SQL Server Index Design: Getting Key Column Order Right


Video Summary

In this video, I delve into how data is stored within rowstore B-tree indexes in SQL Server, focusing on the mental visualization technique that can help you understand index structures more intuitively. While Microsoft has made some features only available in Enterprise Edition, which can cause performance issues when moving to Standard Edition, I use the `generate series` function from SQL Server 2022 to demonstrate how this function can be a valuable tool for visualizing and optimizing indexes. By cross-joining the function multiple times, I illustrate how data is logically ordered within an index, emphasizing why it’s crucial to consider key column order when designing indexes for optimal query performance.

Full Transcript

Erik Darling here with Darling Data. Feeling hyped up, amped up, ready to go, ready to plow through this day. In this video, I want to talk about how you and your mental brain should visualize, it’s not like the literal storage format, but it’s a good visualization practice. for how data is stored in rowstore indexes. This is not a video about columnstore indexes. columnstore indexes are a completely different thing. No information that I give you here to be used for the mental visualization of columnstore index storage. Just rowstore B-tree indexes, alright? Nothing else. Isn’t those crazy in-memory hash and range indexes or whatever? This is just rowstore B-tree indexes, alright? Nothing else. Just regular rowstore B-tree on-disk indexes, alright? So, I want to start this video off not surprisingly lodging a complaint against Microsoft. And the reason why this is a complaint is because they’re usually smarter than this.
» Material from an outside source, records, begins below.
First-principles data

The vacancy-Si pair (Vac_O–Si_Hf) in monoclinic hafnia (+1 charge state, spin-1/2, at the O site with 3 Hf neighbors at an average distance of 2.08 Å, near-C1 symmetry) was studied in hybrid DFT (HSE06) (remark: this charge is never the stable one), where its integrated spin density summed over all Hf sites equals 0.64 electrons, its integrated spin density summed over all O sites equals 0.35 electrons and its integrated spin density summed over all Si sites equals 0.01 electrons.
rhombohedral cobalt gallium germanide Co4Ga3Ge (R-3m, rhombohedral); PBEsol+DMFT; largest long-lived d-shell local moment in the paramagnetic state: 0.322 μ_B; largest instantaneous d-shell magnetic moment: 1.377 μ_B; effective mass enhancement: 1.616
trigonal ordered Mg0.25Cd0.75Se0.5Te0.5 (P3m1, trigonal); PET-OMat-S (machine-learned potential) (remark: without LO-TO splitting); maximum zone-center phonon frequency (no LO-TO splitting): 261 cm⁻¹
tetragonal BaCu2Sn2 intermetallic (P4/nmm, tetragonal); r²SCAN-L (remark: doubtful); density of states within about 0.2 eV of the Fermi energy: 0.554 states/eV per atom
tetragonal MoIrCo3Ni3 intermetallic (P-4m2, tetragonal); v2-sregTM; density of states within about 0.2 eV of the Fermi energy: 1.050 states/eV per atom; spin polarization near the Fermi level: -23.49 %; largest on-site spin moment: 1.214 μ_B
HgZn6S7 (R3m); PBEsol; hole effective mass (harmonic mean over directions): 0.510 m0
B20 PdAl; r²SCAN-L; density of states within about 0.2 eV of the Fermi energy: 0.274 states/eV per atom
Zr2GeC MAX phase; PBEsol (remark: without LO-TO splitting); maximum zone-center phonon frequency (no LO-TO splitting): 571 cm⁻¹
trigonal W3ZrS7Te (P3m1, trigonal); r²SCAN+D3(BJ); volume per atom: 19.8 Å³ per atom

formula, space group, functional, remark, result
Re₂RuZn₂P₃, I4mm, r2SCAN+rVV10, the magnetic order is undecided, largest atomic magnetic moment 0.44 μ_B; magnetisation μ_0M 0.06 T; magnitude of the spin polarisation P at the Fermi energy 31 %; energy of the lowest non-ferromagnetic order relative to the ferromagnetic state 0.0 meV per magnetic atom
InAl₂TiO₆, P1̄, r2SCAN+U, -, formation energy -2.98 eV/atom
BeInBS₄, I4̄, r2SCAN meta-GGA, -, mean atomic volume 17.9 Å3/atom
Ba₃B₁₉O₇, Pmn2₁, r2SCAN meta-GGA, -, net magnetization 0.00 Bohr magnetons per atom
VTeF, R3̄m, r2SCAN+rVV10, -, mean atomic volume 18.8 Å3/atom
Mn2SiO6, Pnnm, r2SCAN+U, -, E_hull (compound itself excluded from the hull) 66 meV atom⁻¹
Ti₅B₄S₃, P6̄m2, DFT (PBEsol), -, mean atomic volume 11.2 Å3/atom
Ta₂NO₇, C2/m, r2SCAN+rVV10, -, mean atomic volume 14.6 Å3/atom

Sc2BiSbS6 (Cm, #8), with the lattice vectors of Sc2BiSbSe6
functional: r2SCAN+rVV10+SOC
direction-averaged hole mass mh (harmonic mean): 0.698 m0

IrCo4Ag (P3m1)
functional: r²SCAN
a-axis lattice constant: 2.628 Å
lattice constant c: 12.67 Å
density: 11.74 g/cc
average distance from each atom to its closest neighbor: 2.478 Å

Y2Mn3CoSi4 (P-4m2, #115)
functional: r²SCAN
remark: doubtful
atomic volume: 16 A^3/atom

ZnSiSe (P3m1, #156), with the lattice vectors of ZnGeSe
functional: LDA
theoretical energy band gap: 0.0 eV

HfTiZr2O2 (Pm, #6), Pm ordering, 46% unlike pairs
functional: PBEsol
atomic volume: 15 A^3/atom

In2Ga2ZnCuO8 (Pm, #6), +2% uniaxial strain parallel to [010]
functional: MS0
magnetic moment: 0.1 Bohr magnetons per atom

C5H8N4O4 (Cc, #9), at a pressure of 2 GPa
functional: rVV10
electron effective mass m*: 3.75 m0

Cu2MoCl6 (R-3, #148), biaxially strained by +0.75% in the (0001) plane
functional: r2SCAN+D3(BJ)
magnetic moment: 0.2 Bohr magnetons per atom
Computed values

With transition-state theory on rev-vdW-DF2//r2SCAN+rVV10, we obtain for the reaction O-H* + SiMe2(NMe2)2 → O-SiMe(NMe2)2* + CH4 (first ligand exchange) on α-cristobalite SiO2(101) surface with a single-silanol density of 4.9 nm⁻² (1.63 nm² cell) (remark: r2SCAN+rVV10 missed its lab check on barriers) a log10 of the rate constant of crossing the barrier in s⁻¹ (from the adsorbed state, 100 °C) of -12.8, a log10 of the rate constant of crossing the barrier in s⁻¹ (from the adsorbed state, 200 °C) of -7.3, a log10 of the rate constant of crossing the barrier in s⁻¹ (from the adsorbed state, 300 °C) of -3.7 and a log10 of the rate constant of crossing the barrier in s⁻¹ (from the adsorbed state, 400 °C) of -1.2.
Calculations on the reaction O-H* + GaMe3 → O-GaMe2* + CH4 (first ligand exchange) on Si(100)-(2×1):OH,H with one OH and one H per dimer and the OH groups aligned along one side of the row (1.18 nm² cell) with transition-state theory on r2SCAN+rVV10 (remark: this method missed its lab check on barriers) yield a log10 of the rate constant of crossing the barrier in s⁻¹ (from the adsorbed state, 300 °C) of 6.2 and a log10 of the rate constant of crossing the barrier in s⁻¹ (from the adsorbed state, 400 °C) of 7.2.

Calculated properties

Within PBEsol on HSE06 geometries, N at an interstitial site in baddeleyite (zirconium(IV) oxide) (charge -2, spin 1/2, about C1 symmetry, nucleus: Zr with 7 O at 2.08 to 2.40 Å and 1 N at 2.12 Å, 2.12 Å from the atom with the most spin) (remark: this charge is never the stable one) is found to have a quadrupole coupling eQVzz/h of ⁹¹Zr of 31.2 MHz and a net spin on the atom (in its Voronoi cell) of -0.015 electrons.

Calculated properties

Formula  Space group  Case  Functional  Result
SrTaF$_{7}$  No. 11  F-site Se (site 3 of 5), 1 of 28 replaced  BEEF-vdW  M$_{tot}$ per cell 1 Bohr magnetons; maximum spin magnetic moment on a single atom 0.563 Bohr magnetons
Ru$_{6}$Al$_{5}$P(001) surface  No. 71  18.8 Å slab  HSE12s  work function φ 4.75 eV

First-principles data

r2SCAN predicts that Sr₄Li₂Si₄ON₈ [P4/mnc, No. 128] has a mean electron effective mass of 0.66 m_e. r2SCAN predicts that Cs4K3NaF8 [R-3m] has a formation energy of -2.84 eV/atom.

Usually, like, take developer edition of SQL Server, for example. It’s Enterprise Edition.

All the Enterprise Edition features, there’s no way to turn Enterprise Edition features off in Standard Edition. So, they get all you suckers hooked on Enterprise Edition stuff, and then when you’re like, haha, well, I’m going to get all this cool stuff for two grand decor, and you go to restore your developer database over to Standard Edition, and Standard Edition’s like, whoa, whoa, whoa, whoa, whoa. Whoa. Can’t do that here. Or even worse. You unwittingly, unknowingly, were benefiting from Enterprise Edition Optimizer features that you stopped getting in Standard Edition, and all of a sudden, performance sucks. The only way for you to fix it quick, you get Enterprise Edition. Usually, Microsoft is real smart about dangling that candy in front of you, waving that lollipop in your face. But they’ve gotten, apparently, they’ve just gotten stupid over the years. Because watch this. So, generate series is a new function for SQL Server 2022. And like a lot of new functions, like string ag and like other stuff like that, string split is another one, they hit it.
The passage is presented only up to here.